### WHAT YOU HAVE TO DO
Using the forum thread on core affinity below, explain in one to three sentences why it is useful to look at both omp_get_max_threads() and omp_get_num_procs().

I'll keep looking, but any suggestions would be appreciated!

lgarrison commented 4 years ago

These problems smack of core affinity issues; i.e. the process affinity mask is set to only execute on one core. This can arise when using OMP_PROC_BIND, which does not appear to be the case here. Another way is when executing on a cluster using Slurm, LSF, or another queue system that launches your job or shell with a specific affinity mask (processes inherit their parent's affinity mask). Sometimes there are "resource binding" flags in the job allocation request that can affect affinity. @Christopher-Bradshaw, are you running on a cluster?

Even if not, a "rogue" Python package could be setting the affinity. Numpy does this, but only when using OMP_PROC_BIND, I think.

Regardless, I would try tracking the core affinity, starting at the C level inside Corrfunc to check if the affinity is actually restricted. Here is a sample program I have used in the past for this purpose:

#include <omp.h>
#include <stdio.h>
#include <sched.h>
#include <assert.h>
#include <stdlib.h>

int main(void){
    // First report the CPU affinity bitmask.
    cpu_set_t mask;
    int cpusetsize = sizeof(cpu_set_t);

    assert(sched_getaffinity(0, cpusetsize, &mask) == 0);

    int naff = CPU_COUNT_S(cpusetsize, &mask);

    printf("Core affinities (%d total): ", naff);
    for (int i = 0; i < CPU_SETSIZE; i++) {
        if(CPU_ISSET(i, &mask))
            printf("%d ", i);
    }
    printf("\n");

    int maxthreads = omp_get_max_threads();
    int nprocs = omp_get_num_procs();

    printf("omp_get_max_threads(): %d\n", maxthreads);
    printf("omp_get_num_procs(): %d\n", nprocs);

    return 0;
}

omp_get_max_threads() and omp_get_num_procs() are useful because the latter will be less than the former if the affinity was restricted at program startup.

If the affinity is actually restricted, then try going one level higher, into Python:

import psutil
print('Python affinity #:', len(psutil.Process().cpu_affinity()))

Place that print statement in a few strategic spots in the code, e.g. at startup, after imports, before running Corrfunc, and after running Corrfunc. See if anything changes.

lgarrison commented 4 years ago

I forgot to mention that to check the affinity of the shell, in Bash one can use:

taskset -c -p $$

where $$ gives you the PID of the shell in Bash.

Christopher-Bradshaw commented 4 years ago

Thanks a lot for the suggestions, I'll give them a try now. I am not running on a cluster, just my local desktop.

### MATERIAL SUPPLIED
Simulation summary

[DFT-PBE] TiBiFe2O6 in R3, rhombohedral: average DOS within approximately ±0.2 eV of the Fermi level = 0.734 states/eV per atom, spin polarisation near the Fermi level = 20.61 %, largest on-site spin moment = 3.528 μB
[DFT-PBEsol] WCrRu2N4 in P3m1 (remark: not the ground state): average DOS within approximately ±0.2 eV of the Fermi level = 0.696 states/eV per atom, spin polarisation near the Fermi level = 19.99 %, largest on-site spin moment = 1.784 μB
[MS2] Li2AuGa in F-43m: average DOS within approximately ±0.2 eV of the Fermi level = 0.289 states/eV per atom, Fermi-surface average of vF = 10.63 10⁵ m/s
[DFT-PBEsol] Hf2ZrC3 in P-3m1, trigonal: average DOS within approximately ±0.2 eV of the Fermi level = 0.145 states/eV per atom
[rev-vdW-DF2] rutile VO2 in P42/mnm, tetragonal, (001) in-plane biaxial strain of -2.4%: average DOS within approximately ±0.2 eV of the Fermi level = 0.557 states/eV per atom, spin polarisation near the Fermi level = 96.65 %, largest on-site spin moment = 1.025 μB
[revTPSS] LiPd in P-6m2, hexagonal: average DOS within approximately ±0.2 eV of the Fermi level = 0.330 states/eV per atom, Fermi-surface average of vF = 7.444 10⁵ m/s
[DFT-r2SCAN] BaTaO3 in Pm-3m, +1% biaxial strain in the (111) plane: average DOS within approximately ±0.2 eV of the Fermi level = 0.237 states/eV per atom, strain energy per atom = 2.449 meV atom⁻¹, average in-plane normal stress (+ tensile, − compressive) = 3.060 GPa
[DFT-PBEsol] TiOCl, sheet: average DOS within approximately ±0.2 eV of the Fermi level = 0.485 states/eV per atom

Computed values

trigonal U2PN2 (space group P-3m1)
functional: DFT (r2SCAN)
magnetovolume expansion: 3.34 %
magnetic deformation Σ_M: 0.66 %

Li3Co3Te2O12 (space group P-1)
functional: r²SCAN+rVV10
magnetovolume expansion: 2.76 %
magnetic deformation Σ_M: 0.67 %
---
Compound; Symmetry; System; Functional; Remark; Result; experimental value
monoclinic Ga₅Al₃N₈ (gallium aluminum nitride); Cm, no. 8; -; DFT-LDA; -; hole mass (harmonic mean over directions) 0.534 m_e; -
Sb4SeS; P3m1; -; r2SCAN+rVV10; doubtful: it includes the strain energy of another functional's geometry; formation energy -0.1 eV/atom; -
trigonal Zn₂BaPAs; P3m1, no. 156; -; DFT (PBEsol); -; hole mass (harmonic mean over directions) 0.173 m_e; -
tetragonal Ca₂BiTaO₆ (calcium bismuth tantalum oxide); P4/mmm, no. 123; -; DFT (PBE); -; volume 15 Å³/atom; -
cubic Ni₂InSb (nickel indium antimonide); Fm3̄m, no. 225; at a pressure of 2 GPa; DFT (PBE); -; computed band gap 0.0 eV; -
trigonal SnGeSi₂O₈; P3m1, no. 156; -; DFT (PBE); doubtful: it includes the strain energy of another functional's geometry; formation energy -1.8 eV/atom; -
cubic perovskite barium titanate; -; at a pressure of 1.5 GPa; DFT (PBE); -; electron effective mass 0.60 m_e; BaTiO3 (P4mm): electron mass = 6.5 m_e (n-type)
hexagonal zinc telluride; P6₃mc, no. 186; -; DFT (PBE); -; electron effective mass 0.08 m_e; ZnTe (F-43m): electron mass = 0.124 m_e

### YOUR SOLUTION
The two values are useful because they can reveal a restricted affinity: omp_get_num_procs() will be less than omp_get_max_threads() if the affinity was restricted at program startup.